September 15, 1988|Clipboard researched by Susan Greene and Dallas Jamison / Los Angeles Times

After visiting Atlantic City, N.J., in 1901, land developer Philip Stanton had a dream: He envisioned his swamp property in Orange County as a kind of Atlantic City West. However, the next year Pacific Railroad owner Henry Huntington acquired control of Stanton's land and named it after himself, calling it Huntington Beach.

In 1963 the Christiana Corp. created a community from part of that marshland. Situated at the western edge of Huntington Beach, this affluent, nautical colony, Huntington Harbour, brings Stanton's dream to life.

Huntington Harbour consists of five tiny islands and the "mainland," the latter being the site of a bewildering variety of housing developments.

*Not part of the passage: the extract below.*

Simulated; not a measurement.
{"formula": "NbRhCu", "space_group": "I4mm", "property": "relaxed structure and formation energy", "method": {"name": "r²SCAN", "program": "dft", "known_error": "On alloys and other crystals with few anions or none in our tests, it missed measured formation enthalpies by 0.05 eV per atom and volumes by 1.5% on average."}, "notes": ["A learned potential took the relaxation's first steps, and DFT finished it. No distortion of lower symmetry was looked for, except any that an order of spins or orbitals brings, so the crystal may be unstable against one.", "The hull is built from a list of measured and predicted phases of these elements, in the same method. Most of those were relaxed by a learned potential and then loosely by DFT, which in a few left the potential's cell as it was.", "In our tests the cohesive energies of 22 transition metals missed by 0.4 eV per atom on average, and a compound carries its elements' errors in proportion.", "The states at the Fermi level are averaged over about 0.1 eV.", "The formation energy is relative to bcc Nb, fcc Rh and fcc Cu.", "Our list of phases has no other structure of this formula, so none was compared."], "structure": {"cell": {"a": 3.274, "c": 8.195}, "sites": [["Nb", "2a", 0, 0, 0], ["Rh", "2a", 0, 0, 0.3409], ["Cu", "2a", 0, 0, 0.6719]], "relaxed_in": "r²SCAN", "before_relaxation": {"source": "a calculated one from the Alexandria database", "space_group": "I4mm", "cell": {"a": 3.303, "c": 8.287}, "sites": [["Nb", "2a", 0, 0, 0], ["Rh", "2a", 0, 0, 0.3401], ["Cu", "2a", 0, 0, 0.6714]]}}, "values": {"formation_energy_eV_per_atom": -0.249, "energy_above_hull_meV_per_atom": 52, "cohesive_energy_eV_per_atom": 5.5, "band_gap_eV": 0.0, "states_at_fermi_level_per_eV_per_atom": 0.8, "unenhanced_sommerfeld_coefficient_mJ_per_K2_per_mol_of_atoms": 1.88, "density_g_per_cm3": 9.8, "volume_Å3_per_atom": 14.64, "magnetic_order": "none", "dimensions_of_bonding": 3, "is_polar": true, "nearest_neighbours_Å": {"Nb–Rh": 2.66, "Nb–Cu": 2.69}, "neighbours": {"Nb": "5 Rh (4 at 2.66 and 1 at 2.79 Å), 5 Cu (1 at 2.69 and 4 at 2.71 Å) and 4 Nb at 3.27 Å", "Rh": "5 Nb (4 at 2.66 and 1 at 2.79 Å) and 5 Cu (4 at 2.70 and 1 at 2.71 Å)", "Cu": "5 Nb (1 at 2.69 and 4 at 2.71 Å) and 5 Rh (4 at 2.70 and 1 at 2.71 Å)"}, "shortest_distances_of_other_pairs_Å": {"Rh–Rh": 3.27, "Cu–Cu": 3.27}, "lowest_mixture_of_other_formulas": [{"formula": "NbRh", "space_group": "P4/mmm", "share_of_atoms": 0.667, "formation_energy_eV_per_atom": -0.452, "structure_is_from": "the Materials Project"}, {"formula": "Cu", "share_of_atoms": 0.333}], "energy_above_that_mixture_meV_per_atom": 52}, "notes_on_the_results": {"notes": ["No lower state came from starting with parallel or opposed spins."]}, "run_times": {"relaxation_and_ground_state": ["The learned potential PET-MAD, first guess at the structure, which DFT may not use (3 atoms): 16 s on 4 vCPUs (AMD EPYC).", "r²SCAN single point, 9 runs: from 3 s (3 atoms, 864 k-points, light settings) to 3.5 min (6 atoms, 512 k-points, spin-polarised, light settings) on 4 vCPUs, summing to 6.4 min.", "r²SCAN relaxation (3 atoms, 864 k-points, 5 steps): 51 s on 4 vCPUs (Intel Xeon).", "r²SCAN relaxation (3 atoms, 4,800 k-points, 7 steps): 52 s on 16 vCPUs (AMD EPYC).", "r²SCAN single point with band energies (3 atoms, 972 k-points, bands at 387 k-points): 11 s on 4 vCPUs (AMD EPYC).", "Together these used 45 vCPU-minutes."]}}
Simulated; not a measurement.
{"formula": "K6PbO5", "space_group": "I4mm", "property": "refractive index and optical absorption", "method": {"name": "r²SCAN by independent particles, moved to HSE06's gap, without excitons, local fields, phonons or spin–orbit coupling", "program": "dft", "known_error": "In our tests on 54 crystals with direct gaps over 1.2 eV, it missed the refractive index measured below the gap by 3% on average, while Abbe numbers were about a quarter too high, and absorption near the edge was often only half the measured."}, "notes": ["If p, d or f levels of Pb form a band edge, spin–orbit coupling mixes them, which can brighten a weak or forbidden transition, though not one that parity forbids, and can shrink the spread between polarisations.", "The onsets share the error of HSE06's gap. In our tests on 150 semiconductors to which it gave 1 to 4 eV, HSE06 missed the measured gap by 0.3 eV on average, and was up to about 1 eV too narrow in ionic ones.", "The remaining notes are on the crystal's structure and ground state.", "The gap in r²SCAN is typically 20 to 30% too narrow, by our tests."], "caution": "The crystal's structure or ground state is in some doubt; see the notes after the results.", "values": {"refractive_index_at_long_wavelengths": 1.82, "electronic_permittivity": 3.31, "refractive_index_at_589_nm": 1.89, "refractive_index_at_589_nm_by_polarisation": {"across c": 1.92, "along c": 1.85}, "birefringence_at_long_wavelengths": 0.057, "birefringence_at_589_nm": 0.072, "abbe_number": 13, "onset_of_direct_absorption_at_1_per_μm_eV": 3.14, "onset_above_band_gap_eV": 0.37, "onset_of_direct_absorption_at_10_per_μm_eV": 3.56, "direct_absorption_at_589_nm_per_μm": 0, "efficiency_of_an_ideal_solar_cell_0.5_μm_thick_by_direct_absorption_percent": 2.8}, "structure": {"cell": {"a": 8.473, "c": 6.233}, "sites": [["K", "4b", 0, 0.5, 0], ["K", "8c", 0.1975, 0.1975, 0.122], ["Pb", "2a", 0, 0, 0.679], ["O", "2a", 0, 0, 0.3393], ["O", "8d", 0.2542, 0, 0.7685]], "relaxed_in": "r²SCAN", "starting_structure": "a calculated one from the Open Quantum Materials Database"}, "ground_state": {"method": "r²SCAN", "program": "dft", "energy_above_hull_meV_per_atom": 38, "magnetic_order": "none"}, "notes_on_the_results": {"notes": ["Every transition is moved up by 0.77 eV, which makes the least direct gap 2.78 eV, as in HSE06. That is also its band gap.", "The transition across r²SCAN's least direct gap, at Γ, is forbidden or nearly so: its Kane energy 2|p|²/m is under 0.01 eV. The first transition at that point whose mean Kane energy is 1 eV or more lies 0.35 eV higher.", "Direct absorption that is under 1 per μm, but can still matter in a thick piece, begins at the least direct gap of 2.78 eV.", "Some polarisation reaches 1 per μm at 3.13 eV, and at 3.29 eV all of them do, a spread of 0.16 eV. By axis, it is first reached at 3.13 eV across c and 3.29 eV along c.", "Up to 10 eV, the mean ε₂, smoothed by 0.1 eV, has peaks of 3.0 at 4.1 eV, 4.8 at 5.9 eV, 2.5 at 6.8 eV and 2.9 at 8.4 eV.", "Sunlight (AM1.5G) offers 3.3 mA/cm² above the band gap of 2.78 eV, of which a film 500 nm thick on a mirror, with no reflection at its front, absorbs 1.3. With only the radiative loss of a perfect absorber with that gap, a film's efficiency would be 2.8%.", "The remaining notes are on the crystal's structure and ground state.", "Another structure of this formula, one built by analogy with a form of Na₆PbO₅, in space group Cmcm, lies 8 meV per atom below the crystal."]}, "run_times": {"this_property": ["HSE06 single point with band energies (12 atoms, 45 k-points, bands at 4 k-points): 18 s on 16 vCPUs (Intel Xeon).", "r²SCAN single point with independent-particle optics (12 atoms, 96 k-points, 48-point k-mesh for the optics, 94 bands, k·p interpolation between the k-points): 39 s on 4 vCPUs (Intel Xeon).", "r²SCAN single point with independent-particle optics (12 atoms, 96 k-points, 1 k-point for the optics, 20 empty bands): 20 s on 4 vCPUs (Intel Xeon).", "Together these used 8.7 vCPU-minutes."]}}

When the homes and condominiums were built in the '60s, prices started around $60,000. Now finding one at $400,000 is a bargain. All the homes are surrounded by channels and waterways, similar to Venice, but with much more elan and modern architecture.

Each island is accessible by crossing its own quaint bridge. The first island built was Admiralty, then Gilbert, Davenport, Humboldt and the newest, Trinidad. Special features of each island include beaches and parks, making this an ideal place to raise families. Shopping is no problem, with Peter's Landing Shopping Center and the Harbour Mall both nearby. Seafood enthusiasts will feel quite comfortable here; their biggest problem will be which restaurant to choose.

The 23-year-old Huntington Harbour Yacht Club serves as a liaison center and focal point for community activities and fund-raisers. Harold Felix, the club's commodore, can count among his proudest moments serving as the facilitator for the 1984 Olympic sailboard trials, which were held in Long Beach.

The biggest fund-raising event in Huntington Harbour, benefiting the Huntington Harbour Philharmonic Society of Orange County, is the Boat Parade. Held the second weekend in December, the event inspires all the islanders to decorate their boats and compete for prizes. The Parade of Lights takes place two days into the 10-day event. Residents decorate their homes and boats escort tourists through the waterways and channels to see the harbor lights.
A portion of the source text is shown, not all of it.